### Exercise requirements
Every line of the data that includes "semiconductor" should be copied out.

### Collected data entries

--*--

[experimental] Ca2MnO3.7F0.3 (I4/mmm, powder, K2NiF4 type, from measured lattice constants, 298 K): density = 4.003 g/cm³
[experimental] YCa4O(BO3)3: density = 3.31 g/cm³
[experimental] Co87.4P12.6 (amorphous, electrodeposited foil): density = 7.97 g/cm³
[experimental] CaSr(VO3)2(OH)2(H2O)3 (delrioite, measured specific gravity): density = 3.1 g/cm³
[experimental] YbHCl (P4/nmm, PbFCl type (matlockite), X-ray density): density = 6.875 g/cm³
[experimental] TmH2 (Fm-3m, fluorite): density = 8.61 g/cm³
[experimental] Yb (Im-3m, bcc, high-temperature phase, above 798 C): density = 6.54 g/cm³
[experimental] Mn3O4 (I41/amd, hausmannite, specific gravity of mineral): density = 4.81 g/cm³
[experimental] BeO (bromellite): density = 3.03 g/cm³
[experimental] CaSO4(H2O)2 (gypsum, specific gravity of pigment): density = 2.36 g/cm³
[experimental] KAlSi3O8 (orthoclase, mean specific gravity of gem material): density = 2.56 g/cm³
[experimental] Ni0.951V0.049 (polycrystal, 293 K): density = 8.85 g/cm³
[experimental] K3Na8Fe(SO4)6(NO3)2(H2O)6 (ungemachite, calculated from X-ray cell): density = 2.259 g/cm³
[experimental] BaSnO3 (perovskite type): density = 7.232 g/cm³
[experimental] RuS2 (Pa-3, pyrite, 298 K): density = 6.248 g/cm³
[experimental] NbCl5 (C2/m, monoclinic): density = 2.78 g/cm³
[experimental] ZnS (F-43m, zincblende, natural, 0.38 wt% Fe, 0.34 wt% Co): density = 4.033 g/cm³
[experimental] BN (γ (dense hexagonal)): density = 3.49 g/cm³
[experimental] TlF (orthorhombic, 277 K): density = 8.23 g/cm³
[experimental] VOSeO3(H2O) (298 K): density = 3.506 g/cm³
[experimental] PbO2 (scrutinyite): density = 9.87 g/cm³
[experimental] Zn3N2 (anti-Mn2O3 type): density = 6.4 g/cm³
[experimental] In11Sn5.5S22 (monoclinic, a = 1563.6 pm cell): density = 4.99 g/cm³
[experimental] KHS(H2O)0.5 (298 K): density = 1.7 g/cm³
PrRu4As12 has no band gap: it is a metal. Pr2TeO2 has a band gap of 2.6 eV. BaPrCuS3 has a 2.1 eV band gap. It takes 3.21 eV to lift an electron across the band gap of Lu0.5Pr0.5VO4.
Lu0.5Er0.5VO4 is a wide-gap material whose forbidden gap is around 3.68 eV. What is the forbidden gap of elemental erbium (Er)? It has none, as it is a metal.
Sr0.5Rb0.5BiO3 is a metal ($E_g$ = 0 eV).

RbCl has a wider energy gap (8.29 eV) than RbZn4As3 (0.58 eV).

The energy gap in Rb2Sn2S8 amounts to approximately 2.16 eV.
Values from experiment

When Pb2CuCl2(OH)4 (P4mm, diaboleite) is measured, the unit cell is a = 5.87 Å, c = 5.494 Å. When Pb5(VO4)2(CrO4)2(H2O) (cassedanneite) is measured, the unit cell is a = 7.693 Å, b = 5.763 Å, c = 9.795 Å. When PbF2 (Fm-3m, cubic) is measured, the unit cell is a = 5.951 Å. When Na3NiF6 (cryolite type) is measured, the unit cell is a = 5.441 Å, b = 5.671 Å, c = 7.849 Å. Researchers measured UCu5 (F-43m, AuBe5 type) and found that its unit cell is a = 7.035 Å. Researchers measured MgP4O11 and found that its unit cell is a = 9.67 Å. Researchers measured CdGa2Te4 (I-4, defect chalcopyrite, 298 K) and found that its unit cell is a = 6.093 Å, c = 11.81 Å. When CuMgAl2 (δ-CuMgAl2 (oC16)) is measured, the unit cell is a = 4.01 Å, b = 9.25 Å, c = 7.15 Å.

YSi3Ni is a metal, with no energy gap.

BiYWO6 is a semiconductor whose energy gap is around 2.71 eV.

Y5Ge3 is a metal (Eg = 0 eV).

YPtIn is a metallic conductor, and has no energy gap.

Another example is SrY2S4, with an energy gap of about 3.1 eV.

Y3Ru4Ge13 has an energy gap of 0 eV. It is a metal.

Consider Cs2LiYBr6, which has an energy gap of about 5.7 eV.

Ir2Y3 has no energy gap: it is a metal.

Y6Ge2.5S14 is a semiconductor whose energy gap is 1.71 eV.

Y4O4Se2.83 is known to have an energy gap of 1.28 eV.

Band gap
- Ga0.2In0.8Sb: 0.23 eV
- Co(SbO₃)₂: 1.82 eV
- K₂SbF₂Cl₃: 4.01 eV
- GaAs0.25Sb0.75: 0.68 eV
- Sr₂InSbO₆: 4.2 eV
- KHgSbSe₃: 1.85 eV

Reported measurements

According to lab measurements, Ba8Ta6Ni0.25Mg0.75O24 (ceramic, at microwave frequency) has a static permittivity of 24.
In the laboratory, CdTe shows a static permittivity of 9.7.
In the laboratory, H2O (ice, low-frequency limit, from Curie-Weiss fit, in the basal plane, 233 K) shows a static permittivity of 104.4.
According to lab measurements, Ca2Nb2O7 (ceramic, microwave frequency, corrected for porosity, mixed polytypes) has a static permittivity of 33.6.
In the laboratory, KBr (Fm-3m, B1, 10^2 to 10^10 Hz) shows a static permittivity of 4.9.
According to lab measurements, CaTiO3 (ceramic, at 2450 MHz, 298 K) has a static permittivity of 180.
In the laboratory, K0.474Na0.455Li0.052Nb0.948Sb0.052O3 (ceramic) shows a static permittivity of 1380.
In the laboratory, CdS (clamped, in the basal plane) shows a static permittivity of 8.7.
In the laboratory, Ba3.75Nd9.5Ti18O54 (ceramic, at microwave frequency) shows a static permittivity of 86.
According to lab measurements, Ca5Ta2Ti0.7Zr0.3O12 (ceramic, complex perovskite, at microwave frequency (about 4 GHz)) has a static permittivity of 36.
In the laboratory, CaSO4 (anhydrite, axes in Bbmm setting, along b) shows a static permittivity of 4.94.
According to lab measurements, Ba1.9Sm4.0667Ti9O26 (ceramic, microwave frequency) has a static permittivity of 77.8.
According to lab measurements, Pb(Mg0.33333Nb0.66667)O3 (film, epitaxial film on SrRuO3/SrTiO3, at 10 kHz, along [001], 298 K) has a static permittivity of 1100.
In the laboratory, MgF2 (film) shows a static permittivity of 5.5.
In the laboratory, Ba0.94Pb0.06TiO3 (ceramic) shows a static permittivity of 800.
In the laboratory, BaTiO3 (at 100 kHz, in the basal plane, 298 K) shows a static permittivity of 2000.
According to lab measurements, CaWO4 (ceramic, microwave frequency) has a static permittivity of 8.7.
In the laboratory, ZnO (P63mc, wurtzite) shows a static permittivity of 8.15.
In the laboratory, ZrSiO4 (I41/amd, zircon, in the basal plane) shows a static permittivity of 12.6.
According to lab measurements, LiTaO3 (along a, 298 K) has a static permittivity of 51.
According to lab measurements, LiNbO3 (unclamped, along c) has a static permittivity of 29.1.
According to lab measurements, CaF2 (hundreds of MHz to tens of GHz) has a static permittivity of 6.5.
In the laboratory, Pb0.988(Ti0.48Zr0.52)0.976Nb0.024O3 (ceramic, poled, clamped (constant strain), in the basal plane) shows a static permittivity of 916.
According to lab measurements, KAlSi3O8 (adularia, at 0.25 to 1 m wavelength, along principal axis II in the ac plane, perpendicular to axis I) has a static permittivity of 4.54.
In the laboratory, CdS shows a static permittivity of 9.
According to lab measurements, K0.5Na0.5NbO3 (at 100 kHz, along [001], 298 K) has a static permittivity of 240.
According to lab measurements, SiO2 (amorphous, fused silica, approximate) has a static permittivity of 3.8.
According to lab measurements, Mn(NH4)2(SO4)2(H2O)6 (along a) has a static permittivity of 6.83.
According to lab measurements, AlNb3O9 (ceramic, approximate, small-signal, 298 K) has a static permittivity of 170.
According to lab measurements, Al2SiO4F2 (topaz, at 75 cm wavelength, along b) has a static permittivity of 6.7.
According to lab measurements, AlN (ceramic, at 1 MHz, typical substrate value) has a static permittivity of 8.8.
According to lab measurements, BaSO4 (barite, at about 100 Hz, along c) has a static permittivity of 7.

Laboratory data

compound, source, density [g/cm³]
"NbSi2 (P6222, C40)", measured, 5.7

Values from experiment

- Pu (monoclinic): Young's modulus (measured) 96 GPa
- In (300 K): Young's modulus (measured) 12.6 GPa
- Si3N4 (polycrystal): Young's modulus (measured) 324 GPa
- Ni (Fm-3m, fcc): Young's modulus (measured) 204 GPa
- Ta (bcc): Young's modulus (measured) 175 GPa
- MgO (ceramic, pore-free): Young's modulus (measured) 310.9 GPa
- Al6.8Cr6.8Mo6.8Ti6.8Zr6.8N66 (Fm-3m, film, NaCl type fcc): Young's modulus (measured) 236 GPa
- SiC (reinforcement particles): Young's modulus (measured) 480 GPa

The conduction band of Rb2SnBr3Cl3 lies about 3.14 eV above its valence band. What is the band gap of Mg2SnS4? It is 2.05 eV. In3Sn has no band gap: it is a metal. UPdSn is metallic, so its band gap is 0 eV. Bi2Sn2O7 has a 2.75 eV band gap. The band gap of UPd2Sn is 0 eV, as it is metallic.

The band gap is 1.49 eV for Ba2CoO2Ag2Se2, 2.19 eV for Ca2FeClO3, 2.96 eV for V2Zn3O8 and 5.16 eV for Ca5(PO4)2(SiO4).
Experimental results

Bi3.2473Nd0.7494Ti2.99V0.01O12 (ceramic, ordinarily fired, poled) by measurement -> piezoelectric coefficient d33 19.5 pC/N
BaTiO3 (tetragonal) by measurement -> piezoelectric coefficient d33 85 pC/N
Pb0.9Ba0.1Zn0.3Nb0.6Ti0.1O3 (ceramic, perovskite, combustion-derived powder, sintered to 94-96% density) by measurement -> piezoelectric coefficient d33 290 pC/N
Na0.47Bi0.47Ba0.06TiO3 (ceramic, poled ceramic, 298 K) by measurement -> piezoelectric coefficient d33 165 pC/N
Bi0.86Sm0.14FeO3 (film, film on SrTiO3, near rhombohedral-orthorhombic phase boundary, highest value) by measurement -> piezoelectric coefficient d33 110 pC/N
ZnO (zincite) by measurement -> piezoelectric coefficient d33 12.3 pC/N
ZnO (film, effective thin-film coefficient d33,f, along c) by measurement -> piezoelectric coefficient d33 5.9 pC/N
PbZr0.53Ti0.47O3 (film, oriented film on substrate, along [111]) by measurement -> piezoelectric coefficient d33 70 pC/N
Ba0.94Ca0.06Ti0.95Zr0.05O3 (ceramic, textured ceramic, 99% texture, orthorhombic-dominated, along [001]) by measurement -> piezoelectric coefficient d33 755 pC/N
LiTaO3 (corundum, 298 K) by measurement -> piezoelectric coefficient d33 9.2 pC/N
PbZr0.4Ti0.6O3 (film, epitaxial c-axis film on Nb-doped SrTiO3 (100), substrate-clamped, along c) by measurement -> piezoelectric coefficient d33 45 pC/N
GaN (P63mc, wurtzite) by measurement -> piezoelectric coefficient d33 3.1 pC/N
AlSb (with InAs, AlSb's edge is higher) by measurement -> size of the conduction band offset 1.37 eV
ZnTe (amorphous Ge on cleaved ZnTe, with Ge) by measurement -> size of the conduction band offset 0.64 eV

Measurements on Y4Al2O9 (P21/c, 293 K) yield a unit cell of 13.60 Å³ per atom.
By experiment, one obtains for Cs2Li2SiO4 (P-1, powder) a unit cell of b = 5.774 Å, c = 5.581 Å.
By experiment, one obtains for NiDy0.1Fe1.9O4 (Fd-3m, doped, cubic spinel, 300 K) a unit cell of a = 8.347 Å.
Measurements on Yb2CuTe2S2O14 (P-1, 100 K) yield a unit cell of 13.93 Å³ per atom.
Measurements on ZrInAu2 (Fm-3m) yield a unit cell of a = 6.73 Å, 19.05 Å³ per atom.
By experiment, one obtains for ZnCu2SnS4 (I-4, 293 K) a unit cell of a = 5.434 Å, c = 10.85 Å, 20.02 Å³ per atom.
Measurements on ScZnPt (Cmcm) yield a unit cell of a = 4.253 Å, b = 9.184 Å, c = 5.233 Å.
Measurements on YMnGe (Pnma) yield a unit cell of a = 7.043 Å, b = 4.107 Å, c = 8.17 Å, 19.69 Å³ per atom.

Q: What diffusion prefactor D0 has been measured for Fe (bcc, for Fe)?
A: 2.8 cm²/s.

Task: give the experimental result for Ni0.527Al0.473 (for Co, 1323 to 1623 K).
Answer: diffusion prefactor D0 0.047 cm²/s

Q: What diffusion prefactor D0 has been measured for Al (fcc, for Ag)?
A: 0.08 cm²/s.

Task: give the experimental result for GaAs (F-43m, zinc blende, for Cd, 1141 to 1422 K).
Answer: diffusion prefactor D0 0.05 cm²/s

Q: What diffusion prefactor D0 has been measured for Ta (Im-3m, bcc, for C)?
A: 0.0067 cm²/s.

Task: give the experimental result for V3Ga (polycrystal, for V, 1298 to 1449 K).
Answer: diffusion prefactor D0 15200 cm²/s

Task: give the experimental result for Fe (Im-3m, bcc, interstitial diffusion, for C).
Answer: diffusion prefactor D0 0.011 cm²/s

Q: What diffusion prefactor D0 has been measured for Cu (Fm-3m, fcc, for Ni)?
A: 2.7 cm²/s.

--*--

### Answer for the task
BiYWO6 is a semiconductor whose energy gap is around 2.71 eV.
Y6Ge2.5S14 is a semiconductor whose energy gap is 1.71 eV.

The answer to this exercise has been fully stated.